Michael Williams, music professor and director of the Winthrop Percussion Ensemble, said this is the percussive equivalent to an NCAA national championship.

“It will definitely put Winthrop on the map in the percussion world,” he said. “We will perform a full-length showcase concert at a convention of well over 6,000 attendees from around the world. This is the highest honor any collegiate percussion group can receive.”

The 12-student ensemble will perform at this year’s Percussive Arts Society International Convention (PASIC) Oct. 31-Nov. 3 in Austin, Texas. It is the largest annual gathering of percussionists in the world with approximately 100 performers/ensembles chosen from more than 1,000 applicants. Past winners have included the University of North Texas Indonesian Gamelan Ensemble, the University of Wisconsin-Madison World Percussion Ensemble and the Indiana University World Percussion Ensemble. 

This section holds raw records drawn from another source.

1. glassy Ta0.4Si0.39Hf0.21O2.2: DFT-r2SCAN (remark: a learned potential made the glass) ε_s 9.810
2. glassy Nb0.53Si0.24Ti0.23O2.265: DFT-r2SCAN (remark: a learned potential made the glass) ε_s 17.539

* Fd-3m HfMo2(100) on Fm-3m Cu(100): r2SCAN+rVV10 work per unit area to separate the interface into two free surfaces 3.56 J/m2, shortest distance across the interface 2.45 angstrom, ΔΦ (HfMo2 relative to Cu) -0.838 eV
* cubic NaBr(100) on a trigonal TiS2(0001) substrate: r2SCAN+rVV10 work per unit area to separate the interface into two free surfaces 0.238 J/m2, shortest distance across the interface 3.51 angstrom, interfacial dipole -0.104 eV
* Fm-3m SrO(100) on P42/nmc HfO2(101), fit 4: r2SCAN+rVV10 work per unit area to separate the interface into two free surfaces 0.938 J/m2, shortest distance across the interface 1.93 angstrom, interfacial dipole -1.43 eV
* Im-3m Ta(110) on Cm InGa3N4(010) [wurtzite (11-20)]: r2SCAN+rVV10 (remark: this method failed a lab check: work of separation) work per unit area to separate the interface into two free surfaces 3.35 J/m2
* R-3m Bi(0001) on Cmcm LaRh(010): r2SCAN+rVV10 work per unit area to separate the interface into two free surfaces 1.55 J/m2, shortest distance across the interface 2.78 angstrom, ΔΦ (Bi relative to LaRh) 1.48 eV
* Pm-3m LaAlO3(110) on Cmc21 Si2N2O(110): r2SCAN+rVV10 work per unit area to separate the interface into two free surfaces 2.01 J/m2, shortest distance across the interface 1.65 angstrom, interfacial dipole -0.880 eV
* I4/mmm WSi2(001) on Fm-3m CoSi2(111): r2SCAN+rVV10 work per unit area to separate the interface into two free surfaces 3.36 J/m2, shortest distance across the interface 2.30 angstrom, ΔΦ (WSi2 relative to CoSi2) -0.600 eV
* P63/mmc SrCuAs(10-10) on P4/nmm PrOI(001): r2SCAN+rVV10 work per unit area to separate the interface into two free surfaces 0.373 J/m2, shortest distance across the interface 2.79 angstrom, interfacial dipole 0.585 eV
* trigonal BaMg2As2(0001) on a cubic CdTe(111)B substrate: r2SCAN+rVV10 work per unit area to separate the interface into two free surfaces 0.969 J/m2, shortest distance across the interface 2.77 angstrom, interfacial dipole -0.722 eV
* Fm-3m Ag(100) on P21/c Bi2O3(010): r2SCAN+rVV10 (remark: this method failed a lab check: work of separation) work per unit area to separate the interface into two free surfaces 0.610 J/m2
* cubic Li(100) on an orthorhombic HfGe2(010) substrate, lattice match 2: r2SCAN+rVV10 work per unit area to separate the interface into two free surfaces 2.41 J/m2, shortest distance across the interface 2.62 angstrom, ΔΦ (Li relative to HfGe2) -2.15 eV
* Ag(001) on TaC(001) (rock salt structure): r2SCAN+rVV10 reversible work per unit area to separate the interface into two free surfaces 1.68 J/m2, effective work of adhesion min(W_sep, 2γ_metal) 1.68 J/m2, Young's contact angle 72.8 degrees, interfacial distance 2.46 angstrom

First-principles data

Q: What does SevenNet-l3i5 (machine-learned potential) give for a nanosheet of CrCl₃ (under an in-plane biaxial strain of +3%)?
A: The minimum optical phonon frequency ω_min at the Γ point (imaginary modes negative) is 105.1 cm⁻¹.

Q: What does PET-OMat-S (machine-learned potential) give for Ge₃Si₂C (P3m1) (under biaxial strain of +1% in the (112̄0) plane)?
A: The energy relative to the unstrained structure is 2.107 meV atom⁻¹ and the direction-averaged in-plane stress σip (positive for tension) is 1.784 GPa.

DFT results

Q: What does r²SCAN give for Y2Co3Al9 in Cmcm?
A: The energy of formation is -0.53 eV/atom.

Task: estimate the r²SCAN result for CaMnSb2 in P4/nmm, No. 129.
Answer: energy of formation -0.69 eV/atom

Q: What does r²SCAN give for LuFe2 in P63/mmc, No. 194?
A: The energy of formation is -0.04 eV/atom.

Task: estimate the r²SCAN result for ScZr3N4 in Pm-3m.
Answer: energy of formation -2.02 eV/atom

Task: estimate the HSE06 result for Er3GaS6 in Cmc21, No. 36.
Answer: energy of formation -1.94 eV/atom

Q: What does r2SCAN+rVV10 give for MgGaAlS4 in I-4?
A: The energy of formation is -1.23 eV/atom.

Q: What does r2SCAN+U give for ilmenite-type CuVO3 in R-3, No. 148?
A: The energy of formation is -1.80 eV/atom.

Task: estimate the r²SCAN result for Zr2Al3C4 in P63/mmc.
Answer: energy of formation -0.61 eV/atom

Q: What does r²SCAN give for Mn2Pd3 in Cmmm, No. 65?
A: The energy of formation is -0.48 eV/atom.

Q: What does HSE06 give for CrTi2O5 in C2/c, No. 15?
A: The energy of formation is -2.91 eV/atom.

Task: estimate the r²SCAN result for Y3CdN in Imma.
Answer: energy of formation -1.01 eV/atom

Q: What does r²SCAN give for CrB-type HfNi?
A: The energy of formation is -0.50 eV/atom.
Experimentally, HfNi (Cmcm) has a formation enthalpy of -96.6 kJ/mol (298 K, direct synthesis calorimetry).

Q: What does r²SCAN give for chalcopyrite BeGeP2?
A: The energy of formation is -0.34 eV/atom.

Task: estimate the r²SCAN result for Sc2NbNi9 in P63/mmc, No. 194.
Answer: energy of formation -0.36 eV/atom

Q: What does r2SCAN+U give for AlTi2O5 in Cmc21, No. 36?
A: The energy of formation is -3.26 eV/atom.

Q: What does r²SCAN give for half-Heusler ScAuSn in F-43m?
A: The energy of formation is -0.85 eV/atom.

Task: estimate the r²SCAN result for TbTiSi in P4/nmm, No. 129.
Answer: energy of formation -0.73 eV/atom

Task: estimate the r²SCAN result for perovskite NdNiO3 in Pnma, No. 62.
Answer: energy of formation -2.45 eV/atom

Task: estimate the r²SCAN result for LiSrAs in Pnma, No. 62.
Answer: energy of formation -1.21 eV/atom

Task: estimate the r2SCAN+U result for NdMg2FeO6 in Pc, No. 7.
Answer: energy of formation -2.51 eV/atom

Q: What does r²SCAN give for Ti3Ir3Al2 in R3m?
A: The energy of formation is -0.96 eV/atom.

Q: What does rev-vdW-DF2 give for SiICl2 in C2/m, No. 12?
A: The energy of formation is -0.92 eV/atom.

Task: estimate the r²SCAN result for Mn2FeSbO6 in Pc, No. 7.
Answer: energy of formation -1.74 eV/atom

Task: estimate the r2SCAN+rVV10 result for Ba2GeSe in Cmcm, No. 63.
Answer: energy of formation -1.53 eV/atom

compound & space group & method & magnetization M [Bohr magnetons per atom] \\
\hline
Co$_{2}$NiAl & P4/mmm, No. 123 & PBEsol+SOC & 0.69 \\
DFT results

Compound & Space group & System & Theory & Remark & Result & expt. \\
\hline
NiMg(1 1 0) surface & Pm-3m & 10.6 Å thin film & DFT-PBE & - & work function 4.02 eV & - \\
Ga2CS & R3m & neutral vacant gallium site (4-fold site), relative to the pure elements, supercell of 28 atoms & MACE-MPA-0+D3(BJ) (machine-learned potential) & - & defect formation energy 1.49 eV & - \\
In2Te2S & - & two-dimensional (2D) nanosheet & DFT-PBE & - & lattice constant a 4.097 Å; mean distance to the nearest neighbour 2.881 Å; height between the outermost atoms 6.691 Å; mean distance from S to its 3 nearest neighbours 2.901 Å; mean distance from Te to its 3 nearest neighbours 2.877 Å & - \\
InNa3O2 & Pmmm & lead on the indium site, substitution level 1/4 & DFT (r2SCAN) & - & density of states within about 0.4 eV of the Fermi level 0.221 states/eV per atom & - \\
V2CoNiSi2 & P-4m2 & - & DFT-PBE & doubtful & density of states within about 0.4 eV of the Fermi level 0.727 states/eV per atom; spin polarisation near the Fermi level 37.60 % & - \\
Ge3SiO8 & C2 & neutral silicon antisite on the germanium site (site 1 of 2), relative to the pure elements, supercell of 24 atoms & PBEsol+D3(BJ) & - & defect formation energy -3.59 eV & - \\
sodium iron trifluoride (NaFeF3) & Cmcm & - & r2SCAN+rVV10 & - & largest spin moment on one atom 3.476 μB & NaFeF3 (Pnma): ordered moment 4.242 μB (for Fe, powder neutron diffraction) \\
Ti4NbN5 & C2/m & neutral vacant nitrogen site (next to 1 Nb and 5 Ti), supercell size: 30 atoms & DFT (r2SCAN) & - & density of states within about 0.4 eV of the Fermi level 0.425 states/eV per atom & - \\
CoNiAl2(1 1 0) surface & P4/mmm & 6.0 Å thin film & DFT-PBEsol & - & density of states within about 0.2 eV of the Fermi level 0.666 states/eV per atom & - \\
AuCuSn2 & P-3m1 & - & PET-MAD-S 1.6 (machine-learned potential) & - & lowest optical phonon at the zone centre (negative if imaginary) 69.72 cm⁻¹ & - \\
CrTaC2 & P-6 & - & revPBE & - & volume 10.8 Å³/atom & - \\
RbNaH2O2 & Pm & - & SevenNet-0 (machine-learned potential) & - & volume 17.2 Å³/atom & - \\
CoPt3Ni2(1 1 0) surface & P4/mmm & 7.5 Å thin film & DFT-PBEsol & - & density of states within about 0.2 eV of the Fermi level 1.401 states/eV per atom; spin polarisation near the Fermi level -48.56 %; largest spin moment on one atom 1.976 μB & - \\
GeSi3(0 0 1) surface & P2/m & 13.4 Å layer with hydrogen surface passivation & DFT-PBEsol & - & distance between the film's outermost nuclei other than H 11.10 Å; shortest distance between two atoms other than H 2.335 Å & - \\
Hf2TiN3 & Immm & - & DFT (r2SCAN) & - & density of states within about 0.4 eV of the Fermi level 0.361 states/eV per atom & - \\
InGaSSe & R3m & two-dimensional (2D) nanosheet, layer count 1 & DFT (LDA) & doubtful & ionization energy 6.48 eV & - \\
CdZnSe2 & R3m & (11-20) surface, 6.2 Å film & HSE06@PBE & - & calculated smallest direct gap 2.556 eV & bulk CdZnSe2 (alloy, F-43m): band gap 2.1 eV (experimental value quoted from Adachi's 2009 compilation) \\
Al2BAs3(11-20) surface & P3m1 & 9.5 Å thin film & HSE06@PBE & - & ionization energy 5.35 eV & - \\
In2AlGaTe4 & P3m1 & - & r2SCAN+D3(BJ) & - & lattice constant a 4.186 Å; lattice constant c 17.65 Å & - \\
SnSi13 & R3 & cobalt on the silicon site (site 4 of 5), substitution level 1/26 & DFT (LDA) & doubtful: it includes the strain energy of another functional's geometry & substitution energy 1.42 eV & - \\
KCu4S3 & P4/mmm & Se substituting for S (8-fold site), 1 in 12 & rSCAN & doubtful: it includes the strain energy of another functional's geometry & substitution energy 0.22 eV & - \\
Al3In & Pm-3m & - & DFT (r2SCAN) & - & density of states within about 0.4 eV of the Fermi level 0.417 states/eV per atom & - \\
orthorhombic platinum monosilicide(0 1 0) surface & Pnma & 7.3 Å thin film & DFT-PBE & - & density of states within about 0.2 eV of the Fermi level 0.400 states/eV per atom & - \\
Li2TaNbO6 & R3 & neutral vacant tantalum site, supercell size: 40 atoms & DFT-PBE & - & mean outward shift of the defect site's first shell of neighbours 0.300 Å; largest shift of a host atom 0.679 Å & - \\
In3GaSb4 & P3m1 & Te substituting for Sb (site 3 of 4), 6.25% Te & DFT-PBEsol & - & density of states within about 0.4 eV of the Fermi level 0.115 states/eV per atom & - \\
InGaS2 & P3m1 & sheet, 3 layers & HSE06@PBE & - & calculated band gap 2.07 eV & - \\
PdNiGe2(1 0 0) surface & Pmn2_1 & 5.3 Å thin film & MACE-MPA-0 (machine-learned potential) & - & surface energy 1.15 J/m2 & - \\
NiO8Cl2 & R-3 & - & LDA+U & - & largest spin moment on one atom 1.705 μB & - \\
monoclinic indium(II) selenide & - & - & HSE06@PBE & - & calculated band gap 1.04 eV & InSe (phase not stated): band gap 1.2 eV (approximate) \\
Bi4S3Te3 & C2/m & two-dimensional (2D) nanosheet, 2-layer & DFT (LDA) & - & ionization energy 5.36 eV & - \\
CsCl-type RuTi & - & - & DFT-PBE & - & density of states within about 0.2 eV of the Fermi level 0.272 states/eV per atom; mean Fermi velocity 6.329 10⁵ m/s & - \\
dicalcium stannate (Ca2SnO4) & Pbam & - & DFT-PBE & - & bulk modulus 117 GPa & bulk modulus 125 GPa (orthorhombic Pb2PtO4-type, 300 K, high-pressure synchrotron powder XRD) \\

Winthrop is the first university with a population of less than 20,000 students to win the competition, said Kenyon Williams, non-voting chair of the Percussive Arts Society World Percussion Committee. Being chosen to perform at the showcase is an incredibly competitive process and a great honor, he added.

“Winthrop's application video had a new spin in that it heavily featured mbira performance, a particular specialty of Michael Williams, which would make it the first ensemble to apply that had this African instrument as an intrinsic part of the application,” he said. “I believe all the judges found a certain appeal in that.”

Entering its fourth year, the international competition is for ensembles that specialize in world, global, or ethnic percussion. Schools nominate themselves and must submit a 30-minute DVD from a live concert performance filmed within the previous year.